An Economic Precipice

Barring the pre-election melodrama, it seems that the winning government will be faced with an insurmountable challenge as Pakistan sets out to seek its second IMF bailout in five years.

With Islamabad supplicating to China for loans and further negotiating a fresh bail-out package from the IMF, the government is becoming increasingly reliant on external borrowing, tangling into hefty debt-servicing charges.

Where successive governments relied on quick-fix economic injections to resuscitate a flat lining economic regime, Pakistan’s economic policy historically shackled itself to international patron organisations. Today, the country is at an economic slump in the wake of an impromptu devaluation.
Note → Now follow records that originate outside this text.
Calculated properties

orthorhombic iron(III) phosphate (FePO4) (Cmcm); r2SCAN+U; maximum on-site magnetic moment 3.98 Bohr magnetons; magnetic polarization J 0.00 T; E(lowest non-FM order) − E(FM) -23 meV per magnetic atom [lab value: FePO4 (Pnma): ordered moment 4.15 μB (for Fe, at 2 K, by neutron diffraction, on a powder)]
SmAgAs2 (Pnma); r2SCAN with the coupling to phonons; γ (r2SCAN, with SOC correction if any) 1.31 mJ/(mol K²)
orthorhombic YPdGe2 (Immm); DFT-r2SCAN; formation energy per atom -0.80 eV/atom
monoclinic Y2Pd5Au5 (C2/m); DFT-r2SCAN; formation energy per atom -0.61 eV/atom
cubic Sc2Ti2O7 (Fd-3m); r2SCAN+rVV10; V/N 10.6 Å3/atom
monoclinic Ru2O5 (C2/c); Meep, on r2SCAN; polarization extinction ratio (PER) of the wire grid at 248 nm 22.6 dB; WGP transmittance at 248 nm 46 %
tetragonal K2CdIn7 (P-4m2); DFT-r2SCAN; magnetic moment per atom 0.00 μB per atom
gamma-selenious anhydride; r2SCAN+rVV10; magnetic moment per atom 0.00 μB per atom
cubic GeTe (Fm-3m), no spin; rev-vdW-DF2; D_calc 6.21 g/cm³ [lab value: GeTe (halite, Fm-3m): density 6.14 g/cm³]
orthorhombic Zr2Se (Pnnm); DFT-r2SCAN; intermediate-to-maximum principal plasma frequency ratio 0.68; planar-surface αs 45 %; T_vis (daylight, 10 nm thick film) 24 %; localized surface plasmon resonance quality factor −ε1/ε2 at 633 nm 0.00; R at 633 nm 53 %; reflectance contrast between polarisations at 633 nm 6 points
monoclinic Ag5Al3 (C2/m); DFT-r2SCAN; B0 106 GPa
V2Si2O7 (P-1); DFT-r2SCAN; magnetic moment per atom 0.00 μB per atom
tetragonal Ag2CdGeTe4 (I-4); DFT-HSE06; minimum vertical separation between the two lowest conduction bands near the CBM (HSE06, up to 5 eV) 1.48 eV
hexagonal Sc3Ni2In3 (P-62m); linear response in r2SCAN; dimensionless e-ph coupling constant 0.41
orthorhombic lanthanum orthotantalate; AMSET without the carriers' screening of phonons (r2SCAN's bands fitted to HSE06's, with spin-orbit coupling); polar optical phonon (POP) fraction of intrinsic hole scattering at 600 K 92 %; thermoelectric power factor (PF) anisotropy ratio, best/worst axis, with hole doping optimized for the best axis (AMSET, T = 600 K) 4.4; p-type PF_max (AMSET, best axis, 600 K) 5.6 μW/(cm K²); hole conductivity σp from AMSET (10¹⁹ holes/cm³, 600 K) 1 S/cm; μh (p = 10¹⁹ cm⁻³, 600 K, AMSET) 1 cm² V⁻¹ s⁻¹
cubic CsCu3S3 (Pm-3n); DFT-r2SCAN; r2SCAN BTE mean free path Λ50 at 50% thermal conductivity accumulation at room temperature 41.1 nm; r2SCAN BTE 4ph share of heat-carrying phonon scattering at room temperature 12.7 %
orthorhombic Sr2Ni3Si2 (Pmma); DFT-r2SCAN; formation energy per atom -0.46 eV/atom
half-Heusler titanium nickel stannide (F-43m); HSE06 with spin-orbit coupling where it matters, at 300 K; conduction-band DOS effective mass from HSE06 1.53 m0
hexagonal YAgSi (P-62m); r2SCAN, with independent particles; 248 nm k value of the film 2.17; film refractive index at 248 nm 1.69
Mg2Ir6B (Fm-3m); a calculation of the electrons' pair interaction (RPA screening on LDA's bands); Fermi-surface-averaged screened Coulomb interaction μ 0.35
antiperovskite Ce3AlN (Pm-3m); DFT-r2SCAN; formation energy per atom -0.88 eV/atom
tetragonal ZnMnSnO4 (P4122); r2SCAN+U; rigidity modulus 52 GPa; Young's modulus E 141 GPa
Sr2IrCu (R3m), (0001) surface; r2SCAN+rVV10; surface energy 0.38 J m-2
cubic Ba2FeWO6 (Fm-3m); DFT-r2SCAN; formation energy per atom -2.66 eV/atom
monoclinic silver(I) tellurite (Ag2TeO3) (P21/c); HSEsol; formation energy per atom -0.56 eV/atom
PrNi2Bi2 (P4/nmm), (104) surface, no spin; r2SCAN+rVV10; surface energy 1.00 J m-2
Laves phase KBi2(331) surface; r2SCAN+rVV10; surface energy 0.34 J m-2
orthorhombic tungstic oxide (WO3) (Pbcm); r2SCAN with the gap of HSE06, with independent particles; largest principal refractive index in the long-wavelength limit 2.28; Wemple–DiDomenico oscillator energy 6.3 eV
Ba4PdO6 (R-3c); HSEsol; magnetic moment per atom 0.00 μB per atom
orthorhombic chromium antimonate (CrSbO4) (Cmmm); r2SCAN+U; magnetic moment per atom 0.00 μB per atom
monoclinic TeSe5 (C2); rev-vdW-DF2; magnetic moment per atom 0.00 μB per atom
AgCuHgSnS4 (I-4), temperature: 300; Boltzmann equation in the hybrid HSE06; average lattice thermal conductivity at room temperature from the Boltzmann transport equation (HSE06) 1.45 W m⁻¹ K⁻¹; lowest principal lattice thermal conductivity (LTC) at room temperature from an HSE06 phonon BTE calculation 1.28 W m⁻¹ K⁻¹; κL anisotropy (max/min) at room temperature from the HSE06 phonon BTE 1.19; mean ratio of phonon linewidth to phonon frequency at room temperature from the Boltzmann equation with HSE06 force constants 3.80 %; off-diagonal fraction κOD/κL at room temperature from phonon Boltzmann transport at the HSE06 level 7.45 %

Facing escalated inflation, the value of the mounting foreign debt has multiplied as the local currency has depreciated and the corresponding interest rates have also escalated. As the oil prices surge, along with the strengthening Dollar, Pakistan seems more and more unlikely to meet its piling foreign debt obligations.

The foremost exigent task for the incoming political party upon assuming office should be a re-hauling of our quick-fix economic policies that seek to temporarily plug the leaks in our fiscal bearing. For the incoming government that entails building a comprehensive and detailed agenda to protect Pakistan’s balance of payments, a programme to build Pakistan’s foreign exchange reserves and ultimately mend obsolete fiscal policies. The incoming government needs to meet external liabilities head-on, renegotiating the terms of the liabilities with cheaper and longer-term loans. Further foreign debt should only be undertaken with clear feasibilities negotiated on pay backs to ameliorate their impact on foreign reserves.
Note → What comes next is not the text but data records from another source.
With DFT-r2SCAN, we obtain for a neutral Nb vacancy (V_Nb) in NbPtPd₄ (Cmmm) (36-atom cell, from the pure elements) a defect formation enthalpy ΔHf of 2.6 eV.
With r2SCAN+rVV10, we obtain for HfFePtAl (F4̄3m) a density of states within about 0.4 eV of the Fermi energy of 0.510 states/eV per atom, a spin polarization ratio near the Fermi energy of 15.02 % and a largest atomic spin magnetic moment of 1.368 μ_B.
Calculations on a (101) slab of Co₂TlSe₂ (I4/mmm) (10.9 Å film) with DFT-HSE06 yield a net magnetic moment μ of 0.9 Bohr magnetons per atom.
With DFT-PBEsol, we obtain for Hf on the Np site (Hf_Np) in NaCl-type NpN (1 in 16) a substitutional energy of -1.9 eV.
Calculations on Pt₅Ag (P4/mmm) with DFT-HSE06 (remark: doubtful: it includes the strain energy of another functional's geometry) yield a formation energy of 0.0 eV per atom.
Calculations on Pt substituting for Pd (11-fold site) in Pd5AuAs (P4/mmm) (1 in 20) with vdW-DF-C09 (remark: doubtful: it includes the strain energy of another functional's geometry) yield a substitutional energy of 0.3 eV.
With HSE06+D3(BJ), we obtain for a neutral N vacancy in AgNCO (Cmcm) (32-atom cell) a theoretical widest gap in the density of states around EF of 2.118 eV, a theoretical E_LUMO − E_HOMO of 0.778 eV, a total magnetic moment per cell of 1 μ_B and a largest atomic spin magnetic moment of 0.201 μ_B. In the lab, undoped AgNCO (Cmcm) shows an optical gap of 4.0 eV (optical).
With HSEsol, we obtain for a (010) slab of SrTa₂O₆ (C2/m) (7.7 Å film) a conduction band minimum below the vacuum level of 2.2 eV.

While CPEC is heralded as a boon for the economy, the loans accompanying the exorbitant development project add to Pakistan’s liabilities. It will fall to the incoming government to renegotiate the existing terms of CPEC (China Pakistan Economic Corridor) in light of the countries creaky financial standing.

The IMF has to be a last resort, for it opens up the country’s political and economic regime to policies and clampdowns which are aimed at getting returns on its lending, primarily through imposition of value added tax (VAT) - adding to the woes of the common man already battling inflation. Ultimately, the state has to look inward, upholding our home industry and encouraging national SMEs (small and medium sized enterprises) over imports, with an eye to generating employment.

With public debt escalating and ballooning trade deficits the country is teetering at an economic precipice from which the winning political party will need to pull the country back – using more than political rhetoric and fundraising abilities.